- [What the task requires]
Decide whether each of these statements agrees with the text on Ethiopic text formatting. For each one, answer yes or no and quote the exact words of the text that decide it. (a) The collective regions where Ethiopic text is in use have more Eritrean languages than Ethiopian ones. (b) The document does not attempt to address specific orthographic practices. (c) Standard conventions for formatting text in Ethiopia exist at this time.

- [Exercise text]
┌────────

There are 87 Ethiopian and 8 Eritrean languages in the collective regions where Ethiopic text is in use. Orthographic practices are numerous; often language specific, influenced by neighboring, external, and even extinct languages. This document does not attempt to address specific orthographic practices nor does it address localization with respect to input methods, national language support or other GUI issues but is intended to provide information on and example of general text formatting issues common to computer operating and word processing systems.
The task of describing formatting practices in Ethiopia is one on par with describing the shapes of clouds in Ethiopia. Like clouds Ethiopic formatting is rather hard to pin down for study and careful description. Before one could finish describing the shape it would invariably change before you.
Fortunately, and like clouds as well, formats come from all places and in a wide range of shapes which people are willing to accept with little aversion to difference. But there is commonality among these clouds over Ethiopia that we can consider. The point here is to keep in mind that at this time there are no standard conventions for formatting text in Ethiopia but rather a plethora of defacto standards for modern practices coexisting with fairly well known rules from traditional practices.

└────────

- [Extracted information]

┌────────

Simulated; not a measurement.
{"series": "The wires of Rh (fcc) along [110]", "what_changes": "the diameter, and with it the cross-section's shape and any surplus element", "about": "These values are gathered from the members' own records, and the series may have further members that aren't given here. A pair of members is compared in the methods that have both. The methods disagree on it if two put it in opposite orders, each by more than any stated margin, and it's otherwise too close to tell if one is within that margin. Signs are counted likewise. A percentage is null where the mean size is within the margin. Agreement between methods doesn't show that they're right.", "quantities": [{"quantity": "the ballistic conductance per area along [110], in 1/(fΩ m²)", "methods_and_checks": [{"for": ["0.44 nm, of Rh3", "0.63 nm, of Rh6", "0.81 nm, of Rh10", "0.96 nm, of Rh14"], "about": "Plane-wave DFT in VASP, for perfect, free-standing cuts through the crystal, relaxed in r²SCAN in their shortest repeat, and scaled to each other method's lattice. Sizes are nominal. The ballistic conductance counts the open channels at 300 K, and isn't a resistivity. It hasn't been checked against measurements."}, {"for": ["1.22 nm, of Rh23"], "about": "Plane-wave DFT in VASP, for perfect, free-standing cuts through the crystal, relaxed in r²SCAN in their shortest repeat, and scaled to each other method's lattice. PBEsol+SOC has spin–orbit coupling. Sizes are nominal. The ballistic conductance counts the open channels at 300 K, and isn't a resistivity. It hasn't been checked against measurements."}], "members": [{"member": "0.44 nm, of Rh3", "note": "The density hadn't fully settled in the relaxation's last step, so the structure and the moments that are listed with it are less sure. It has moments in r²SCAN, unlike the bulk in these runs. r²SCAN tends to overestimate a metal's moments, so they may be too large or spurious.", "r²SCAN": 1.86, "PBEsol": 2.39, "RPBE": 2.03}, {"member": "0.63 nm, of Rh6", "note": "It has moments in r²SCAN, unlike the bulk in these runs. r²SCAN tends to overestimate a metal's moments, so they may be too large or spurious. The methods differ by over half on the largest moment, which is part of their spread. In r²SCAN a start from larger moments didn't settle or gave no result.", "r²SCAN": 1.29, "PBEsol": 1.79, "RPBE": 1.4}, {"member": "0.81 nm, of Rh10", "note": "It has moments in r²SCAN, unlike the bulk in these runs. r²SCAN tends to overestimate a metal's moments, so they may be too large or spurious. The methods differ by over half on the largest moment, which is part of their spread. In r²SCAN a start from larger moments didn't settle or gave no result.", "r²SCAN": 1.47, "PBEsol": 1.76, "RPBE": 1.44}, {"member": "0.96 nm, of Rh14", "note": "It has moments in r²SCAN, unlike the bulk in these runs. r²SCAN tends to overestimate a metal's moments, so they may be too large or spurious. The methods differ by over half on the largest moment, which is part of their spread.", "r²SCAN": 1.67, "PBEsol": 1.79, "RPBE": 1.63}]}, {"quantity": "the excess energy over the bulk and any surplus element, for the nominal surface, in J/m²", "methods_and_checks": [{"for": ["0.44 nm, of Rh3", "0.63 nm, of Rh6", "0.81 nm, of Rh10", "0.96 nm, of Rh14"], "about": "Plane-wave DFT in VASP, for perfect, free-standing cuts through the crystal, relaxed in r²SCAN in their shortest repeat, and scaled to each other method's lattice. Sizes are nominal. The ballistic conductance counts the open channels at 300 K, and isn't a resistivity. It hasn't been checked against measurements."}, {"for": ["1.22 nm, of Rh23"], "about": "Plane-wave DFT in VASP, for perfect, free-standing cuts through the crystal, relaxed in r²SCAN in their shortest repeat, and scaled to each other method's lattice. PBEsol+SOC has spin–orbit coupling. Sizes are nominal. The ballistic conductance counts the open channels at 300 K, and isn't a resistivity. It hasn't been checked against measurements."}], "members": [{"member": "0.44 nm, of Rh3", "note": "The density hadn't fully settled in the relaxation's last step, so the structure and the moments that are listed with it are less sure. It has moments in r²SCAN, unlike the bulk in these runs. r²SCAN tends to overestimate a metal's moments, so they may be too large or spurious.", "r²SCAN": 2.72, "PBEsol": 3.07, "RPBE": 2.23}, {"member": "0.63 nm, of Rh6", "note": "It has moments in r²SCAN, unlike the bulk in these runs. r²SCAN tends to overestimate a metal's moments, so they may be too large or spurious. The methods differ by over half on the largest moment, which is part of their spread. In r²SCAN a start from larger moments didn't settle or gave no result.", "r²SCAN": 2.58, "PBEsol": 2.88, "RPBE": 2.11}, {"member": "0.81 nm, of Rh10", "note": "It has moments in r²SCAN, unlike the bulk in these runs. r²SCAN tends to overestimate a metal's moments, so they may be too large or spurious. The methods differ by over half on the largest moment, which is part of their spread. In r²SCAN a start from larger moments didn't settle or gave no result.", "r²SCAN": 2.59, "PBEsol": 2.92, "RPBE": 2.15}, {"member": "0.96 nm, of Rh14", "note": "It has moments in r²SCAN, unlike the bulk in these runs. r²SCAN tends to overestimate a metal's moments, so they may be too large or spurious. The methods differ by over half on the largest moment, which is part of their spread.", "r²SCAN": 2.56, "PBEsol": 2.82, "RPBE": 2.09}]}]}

└────────
┌────────

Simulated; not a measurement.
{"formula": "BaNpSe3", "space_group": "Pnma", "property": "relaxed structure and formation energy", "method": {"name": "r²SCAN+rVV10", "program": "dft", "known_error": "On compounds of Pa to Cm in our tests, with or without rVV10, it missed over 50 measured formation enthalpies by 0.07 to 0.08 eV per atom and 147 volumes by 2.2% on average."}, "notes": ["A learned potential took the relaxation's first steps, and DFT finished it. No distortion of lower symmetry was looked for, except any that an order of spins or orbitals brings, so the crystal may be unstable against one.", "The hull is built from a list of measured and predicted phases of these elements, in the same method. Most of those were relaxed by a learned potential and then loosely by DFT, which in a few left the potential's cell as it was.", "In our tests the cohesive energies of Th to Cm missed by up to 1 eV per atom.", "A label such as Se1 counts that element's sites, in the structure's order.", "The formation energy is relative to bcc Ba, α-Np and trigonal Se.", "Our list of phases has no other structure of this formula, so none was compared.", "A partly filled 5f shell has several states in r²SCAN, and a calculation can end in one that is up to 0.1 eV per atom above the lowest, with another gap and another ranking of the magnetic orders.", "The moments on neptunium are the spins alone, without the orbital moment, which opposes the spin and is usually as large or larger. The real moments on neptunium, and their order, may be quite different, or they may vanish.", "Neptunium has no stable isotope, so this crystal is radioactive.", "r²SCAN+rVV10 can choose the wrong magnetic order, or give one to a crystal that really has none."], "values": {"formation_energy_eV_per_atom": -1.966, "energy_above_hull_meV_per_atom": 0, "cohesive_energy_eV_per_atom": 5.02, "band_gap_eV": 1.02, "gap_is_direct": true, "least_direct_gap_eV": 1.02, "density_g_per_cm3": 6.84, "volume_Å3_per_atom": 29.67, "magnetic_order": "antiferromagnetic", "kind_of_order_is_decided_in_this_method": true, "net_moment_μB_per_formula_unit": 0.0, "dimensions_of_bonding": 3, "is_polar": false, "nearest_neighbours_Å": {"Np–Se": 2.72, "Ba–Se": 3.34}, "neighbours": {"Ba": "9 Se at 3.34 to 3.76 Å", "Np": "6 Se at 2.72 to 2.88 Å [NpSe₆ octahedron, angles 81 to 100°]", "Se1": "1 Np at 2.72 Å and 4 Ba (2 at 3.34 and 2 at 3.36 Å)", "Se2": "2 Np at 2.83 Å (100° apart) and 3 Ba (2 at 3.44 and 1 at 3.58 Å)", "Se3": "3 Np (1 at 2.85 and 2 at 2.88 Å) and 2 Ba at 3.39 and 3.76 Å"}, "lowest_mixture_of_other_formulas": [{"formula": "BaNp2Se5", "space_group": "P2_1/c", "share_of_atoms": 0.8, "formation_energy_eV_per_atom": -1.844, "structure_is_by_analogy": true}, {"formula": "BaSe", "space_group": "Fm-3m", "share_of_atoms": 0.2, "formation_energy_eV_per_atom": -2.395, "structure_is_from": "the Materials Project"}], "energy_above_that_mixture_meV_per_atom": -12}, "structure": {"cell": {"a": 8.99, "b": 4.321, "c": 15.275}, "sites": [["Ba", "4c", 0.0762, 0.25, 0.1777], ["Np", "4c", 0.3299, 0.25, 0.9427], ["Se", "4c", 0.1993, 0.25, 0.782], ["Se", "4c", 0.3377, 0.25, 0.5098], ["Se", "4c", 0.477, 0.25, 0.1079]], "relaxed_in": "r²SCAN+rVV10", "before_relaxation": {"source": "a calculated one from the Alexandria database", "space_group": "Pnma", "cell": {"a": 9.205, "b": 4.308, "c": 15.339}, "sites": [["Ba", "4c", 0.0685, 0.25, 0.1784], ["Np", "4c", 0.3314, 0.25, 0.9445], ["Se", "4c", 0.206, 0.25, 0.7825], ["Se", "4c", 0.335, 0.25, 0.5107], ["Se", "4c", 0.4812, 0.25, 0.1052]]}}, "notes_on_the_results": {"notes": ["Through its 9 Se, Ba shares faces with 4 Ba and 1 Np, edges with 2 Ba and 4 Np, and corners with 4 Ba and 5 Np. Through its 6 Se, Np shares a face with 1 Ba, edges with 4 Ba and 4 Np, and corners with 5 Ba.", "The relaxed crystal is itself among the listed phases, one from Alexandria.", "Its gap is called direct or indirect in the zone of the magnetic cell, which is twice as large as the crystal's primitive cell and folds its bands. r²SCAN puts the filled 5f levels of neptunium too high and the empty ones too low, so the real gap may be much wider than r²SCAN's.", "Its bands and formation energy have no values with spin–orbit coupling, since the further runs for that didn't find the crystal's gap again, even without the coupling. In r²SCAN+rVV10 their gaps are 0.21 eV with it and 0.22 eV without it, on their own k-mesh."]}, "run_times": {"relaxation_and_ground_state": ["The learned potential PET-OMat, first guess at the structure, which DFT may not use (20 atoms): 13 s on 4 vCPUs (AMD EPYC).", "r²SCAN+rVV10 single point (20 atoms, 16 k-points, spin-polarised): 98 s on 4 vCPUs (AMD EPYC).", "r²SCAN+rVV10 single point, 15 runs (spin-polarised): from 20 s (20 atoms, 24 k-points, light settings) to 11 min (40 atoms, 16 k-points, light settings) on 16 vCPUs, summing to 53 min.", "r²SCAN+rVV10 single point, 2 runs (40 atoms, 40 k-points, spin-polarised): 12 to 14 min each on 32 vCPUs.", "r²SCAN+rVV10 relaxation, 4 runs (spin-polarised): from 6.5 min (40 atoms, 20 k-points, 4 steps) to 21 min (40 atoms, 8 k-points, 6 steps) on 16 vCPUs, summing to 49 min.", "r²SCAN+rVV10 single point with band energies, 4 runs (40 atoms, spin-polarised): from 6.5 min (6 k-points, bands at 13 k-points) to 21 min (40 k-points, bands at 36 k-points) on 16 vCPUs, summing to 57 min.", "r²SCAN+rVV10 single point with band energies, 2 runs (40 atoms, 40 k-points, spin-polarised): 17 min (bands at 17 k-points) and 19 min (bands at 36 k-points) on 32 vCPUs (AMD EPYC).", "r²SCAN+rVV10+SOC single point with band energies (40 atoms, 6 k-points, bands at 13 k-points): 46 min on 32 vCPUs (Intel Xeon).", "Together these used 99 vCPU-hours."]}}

└────────

- [Your solution]
(a) No: "There are 87 Ethiopian and 8 Eritrean languages in the collective regions where Ethiopic text is in use."
(b) Yes: "This document does not attempt to address specific orthographic practices"
(c) No: "at this time there are no standard conventions for formatting text in Ethiopia"